For sure you can do what was described. You can identify request, response, and exact version of code that was used. Question is if you want to sign code, when processing request. Easier way is to have that calculated on deploy.
For first case - you need language with access to source. Like with Python, you can get it, sign and return that, or store somewhere.
Second case - I would use tagging.
There is also another solution to the problem by using IAM. You can provision an IAM role for your customer that has read-access to the Lambda source code. By using the public lambda endpoint (the one that looks like https://api-id.execute-api.region.amazonaws.com/STAGE) - you can assure the customer that the request is directly hitting this specific lambda function.
The IAM role available to your customer has permissions to do the following:
View the lambda code and other details across all revisions
Read the API gateway configuration to validate that the request directly hits the lambda, and doesn't go elsewhere.

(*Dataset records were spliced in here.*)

Calculated properties

DFT (LDA) gives a Zn-on-Sb substitution (site 4 of 4) in a sheet of Sb4SSeTe4 (substitution level 1/8) (remark: doubtful) a vacuum work function of 5.6 eV. DFT-PBEsol gives the (110) face of orthorhombic titanium tantalum silicide TiTaSi4 (F222) (film 8.3 angstroms in thickness) a vacuum work function of 4.3 eV. WC gives the (001) face of rock-salt CdO (film 14.1 angstroms in thickness) a vacuum work function of 5.0 eV. DFT (LDA) predicts that a sheet of HfTiSe4 (C2/m) (1 layer) has a vacuum work function of 5.5 eV. DFT-PBEsol gives an atomically thin sheet of SnHfSeSTe2 a vacuum work function of 5.6 eV. DFT-PBEsol gives the (110) surface of L10 NiCu (P4/mmm) (7.0 Å film) a vacuum work function of 4.9 eV. DFT (r2SCAN) predicts that the (10-11) surface of Ni3S2 (R32) (8.1 Å film) has a vacuum work function of 4.7 eV. DFT (r2SCAN) predicts that the (110) face of cubic nickel silicide NiSi2 (Fm-3m) (film 9.5 angstroms in thickness) has a vacuum work function of 4.8 eV. Experiment gives NiSi2 (Fm-3m) a work function of 5.03 eV. DFT-PBEsol predicts that a (0001) film of TaGe2 (about 9 Å thick, with As for the outermost Ge) has a vacuum work function of 4.5 eV. PBE+D4 gives the (110) face of fluorite-type CuAl2 (film 10.1 angstroms in thickness) a vacuum work function of 4.6 eV. DFT-PBEsol predicts that the (100) face of orthorhombic Pd-Zn-Al compound Pd4ZnAl (Pmn21) (film 4.1 angstroms in thickness) has a vacuum work function of 4.8 eV. vdW-DF-C09 gives the (100) face of MnP-type WP (Pnma) (film 8.5 angstroms in thickness) a vacuum work function of 5.0 eV.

Computed values

Task: estimate the PBEsol result for an AgIrMoW(001) slab (space group Pmma) (t_film = 9.8 Å).
Answer: theoretical band gap 0.00 eV

Task: estimate the r²SCAN result for the (10-10) surface of VRu3 (space group P63/mmc) (14.0 Å film).
Answer: theoretical band gap 0.00 eV

Q: What does HISS+SOC give for Ga2AsSb (space group P21)?
A: The theoretical band gap is 0.00 eV.
When GaAs0.5Sb0.5 (alloy, F-43m) is measured, the band gap is 0.81 eV.

Q: What does r²SCAN+rVV10 give for a freestanding sheet of Ge2SeTe (space group Pmc21) (layer number N = 1)?
A: The theoretical band gap is 1.03 eV.

Task: estimate the HISS result for a ZnCdSSe(100) slab (space group Pmn21) (t_film = 6.1 Å).
Answer: theoretical band gap 3.44 eV
When Cd0.5Zn0.5S0.5Se0.5 (wurtzite, P63mc) is measured, the band gap is 2.45 eV (film, 300 K, optical transmission).

Q: What does r²SCAN+SOC give for a Pd3Ca2(100) slab (space group P4/mbm) (t_film = 10.5 Å)?
A: The theoretical band gap is 0.00 eV.

Q: What does HSE06 give for AlCo5MoNb (space group Amm2)?
A: The theoretical band gap is 0.00 eV.

Q: What does r²SCAN give for a KAs(001) slab (space group P212121) (t_film = 11.5 Å)?
A: The theoretical band gap is 1.17 eV.

Q: What does PBEsol+DMFT give for Co2FeB (space group Pna21)?
A: The theoretical band gap is 0.00 eV.

Q: What does PBEsol give for theta-Al2O3?
A: The theoretical band gap is 4.54 eV.
Experiment gives it a band gap of 7.4 eV (θ).

Task: estimate the HSE06 result for a Cu2AgNi(11-20) slab (space group R3m) (t_film = 7.9 Å).
Answer: theoretical band gap 0.00 eV

Q: What does HSE06 give for a Sn6CuAu2Ni3(10-10) slab (space group P-3m1) (t_film = 10.6 Å)?
A: The theoretical band gap is 0.00 eV.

Calculated properties

NbW in Cmmm, neutral interstitial O (O_i), supercell of 32 atoms by DFT (PBE) => density of states within about 0.4 eV of the Fermi level 0.602 states/eV per atom
NbW3S8 in Pmm2, substitutional As impurity at the S site (AsS) (site 3 of 4), 1 of 16 replaced by DFT-LDA => density of states within about 0.4 eV of the Fermi level 0.295 states/eV per atom
MnTe in P63/mmc, I substituting for Te, 1 in 16 by DFT-LDA => density of states within about 0.4 eV of the Fermi level 1.158 states/eV per atom, spin polarisation near the Fermi level -32.94 %
SrFeO2 in P4/mmm, Bi substituting for Fe, 1 in 8 by DFT (PBEsol) => density of states within about 0.4 eV of the Fermi level 0.458 states/eV per atom, spin polarisation near the Fermi level -62.33 %, net spin moment of the cell 21.53 μB, largest spin moment on one atom 3.031 μB
pyrite-type NiAs2 in Pa-3, neutral Ni on the As site (NiAs), supercell of 24 atoms by DFT (r2SCAN) => density of states within about 0.4 eV of the Fermi level 0.352 states/eV per atom
Pd5CdAs in P4/mmm, substitutional Zn impurity at the Pd site (ZnPd) (12-fold site), x_Zn = 5% by DFT (PBEsol) => density of states within about 0.4 eV of the Fermi level 0.292 states/eV per atom
Pb3SiGe4 in P-43m by DFT (PBE) => density of states within about 0.4 eV of the Fermi level 0.180 states/eV per atom, highest zone-centre vibration of the computed cell 308.0 cm⁻¹, energy of mixing from SiGe and PbGe in the F-43m structure 47.68 meV/atom
HfTi2C3 in P-3m1, substitutional W impurity at the Ti site (WTi), x_W = 12.5% by DFT (r2SCAN) => density of states within about 0.4 eV of the Fermi level 0.197 states/eV per atom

reaction Ru(C6H6)(chd)(g) → Ru(s) + 2 C6H6(g) + H2(g), chd: 1,3-cyclohexadiene by CCSD(T) with measured sublimation enthalpies => reaction enthalpy at 298 K -0.82 eV
fluorine incorporated in place of oxygen in an amorphous In-Ga-O network (In-to-Ga ratio of 1 to 5), O site, d(O–Ga) = 1.83, 1.85 Å and d(O–In) = 2.13 Å in the pristine structure, EF = E_CBM, chemical potentials from ½F2 and ½O2 by HISS (remark: a learned potential made the glass; not checked against measurements; one site in one model; the ion has left its site, so it's more like an interstitial near a neutral vacancy) => formation energy (charge -1) 0.65 eV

First-principles data

## tungsten molybdenum boride (WMo2B2) (P4/mbm), slab: large
RPBE results
ΔE_C* − ΔE_O* (RPBE): 3.12 eV

## Pt15Zn13Al4 intermetallic (P4mm), slab: large
RPBE results
remark: +4.57 eV and +3.29 eV on other faces
ΔE_C* − ΔE_O* (RPBE): 4.17 eV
We ran r²SCAN on Ge4Pt3 (R-3m, No. 166) and found that its B0 is 146 GPa.
When O4TeZn (Cmmm, No. 65) is calculated with r²SCAN, the B0 is 146 GPa.
When Tm10S19 (P42/n) is calculated with r2SCAN+rVV10, the B0 is 98 GPa.
We ran r2SCAN+rVV10 on Al2GeTe (Pmc2_1, No. 26) and found that its B0 is 57 GPa.
We ran r²SCAN on C4Hf5N (Immm, No. 71) and found that its B0 is 253 GPa.
We ran r²SCAN on FeSi2Y (Cmcm, No. 63) and found that its B0 is 117 GPa.
When OSn2Zr6 (P4/mnc, No. 128) is calculated with r²SCAN, the B0 is 123 GPa.
When Ti2AlB2 (Cmmm) is calculated with r²SCAN, the B0 is 178 GPa.
We ran r²SCAN on O16PtZn15 (Cm, No. 8) and found that its B0 is 138 GPa.
We ran r²SCAN on Ag3P7Pb (P2_1/m, No. 11) and found that its B0 is 44 GPa.
We ran r2SCAN+rVV10 on Li3AlGeO5 (Pna21) and found that its B0 is 88 GPa.
When GaN4PZn2 (Pmn2_1, No. 31) is calculated with r2SCAN+rVV10, the B0 is 202 GPa.
We ran r2SCAN+D4 on Bi2OSe2 (C2/m) and found that its B0 is 28 GPa.
When GeMn2V (F-43m, No. 216) is calculated with r²SCAN, the B0 is 104 GPa.
When Ag2HgS3SiTe (Cm, No. 8) is calculated with r2SCAN+rVV10, the B0 is 50 GPa.
We ran r2SCAN+rVV10 on cryolite-type CuF6Na3 (P2_1/c, No. 14) and found that its B0 is 58 GPa.
When As3CsPd5 (Cmcm, No. 63) is calculated with r²SCAN, the B0 is 61 GPa.
We ran r²SCAN on GaRh3Sc2 (R-3m, No. 166) and found that its B0 is 162 GPa.
We ran r2SCAN+rVV10 on Ga2Sr (P6/mmm, No. 191) and found that its B0 is 49 GPa.
When Cd3Nb(H2PO3)8·4H2O (P1) is calculated with r2SCAN+rVV10, the B0 is 38 GPa.
We ran PBEsol on CoDySn (Pnma, No. 62) and found that its B0 is 101 GPa.
When CMo3W2 (P4_132, No. 213) (no spin) is calculated with r²SCAN, the B0 is 296 GPa.
When Ge2Zr3 (P4/mbm, No. 127) is calculated with r²SCAN, the B0 is 130 GPa.
When CdCu2S3SeSi (Cm, No. 8) is calculated with r²SCAN, the B0 is 78 GPa.
We ran r²SCAN on ordered VTe0.0625Se0.9375 (Fmm2, No. 42) and found that its B0 is 83 GPa.
We ran r2SCAN+U+rVV10 on Pb2Mn3O8 (C2/m) and found that its B0 is 81 GPa.
We ran r²SCAN on Gd2Si (I4/mcm, No. 140) and found that its B0 is 65 GPa.
We ran r²SCAN on Zr3Co (P-3m1) and found that its B0 is 97 GPa.
We ran r2SCAN+U on Mg2O8Ru3 (C2/m, No. 12) and found that its B0 is 137 GPa.
When Ba7O32PbSr8 (P1, No. 1) is calculated with r²SCAN, the B0 is 69 GPa.
When ZrMoO4 (I41/amd) is calculated with r2SCAN+U+rVV10, the B0 is 276 GPa.
When Mn2O6SbV (P1, No. 1) is calculated with r2SCAN+U, the B0 is 161 GPa.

First-principles data

ScCu2Au2Sn (Imm2) was studied in PBEsol, where its near-Fermi-level density of states (DOS, window half-width ≈ 0.4 eV) equals 0.528 states/eV per atom and its highest zone-center phonon frequency of the computed cell equals 271.5 cm-1.

Mg$_2$Sc$_3$AlO$_8$ (R-3m, No. 166) was studied in PET-MAD-S 1.6 (machine-learned potential), where its mean κ$_{lat}$ (T = 300 K) equals 19.45 W/m-K, its 300 K lattice thermal conductivity (LTC) transverse to the c axis equals 19.67 W/m-K, its lattice contribution to the c-axis thermal conductivity at 300 K equals 19.02 W/m-K and its isotopically pure lattice thermal conductivity κ$_{pure}$ at 300 K, averaged over x, y and z equals 19.58 W/m-K.

gallium niobate (GaNbO$_4$) (F-43m, No. 216) was studied in HSE06, where its lowest Γ-point phonon frequency excluding acoustic modes (imaginary reported as negative) equals 37.90 cm-1.

GaAl2P2As (P3m1) (+2% uniaxial strain along [11-20], other dimensions held) was studied in r2SCAN, where its E(ε) − E(0) equals 4.074 meV per atom and its σ$_{uniaxial}$ (tensile > 0) equals 3.091 GPa.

All your customer needs to do then is setup auditing at their end against lambda by using the given IAM role. They can setup a periodic cron that downloads all versions of your lambda as it is updated. If you have a pre-review process - that can be easily configured against their alerting.
Note that this relies on "AWS" running in good faith and the underlying assumptions being:
AWS Lambda is running the code it is configured against.
AWS management APIs return correct responses.
The time-to-alert is reasonable. This is easier, since you can download previous lambda code versions as well.
All of these are reasonable assumptions.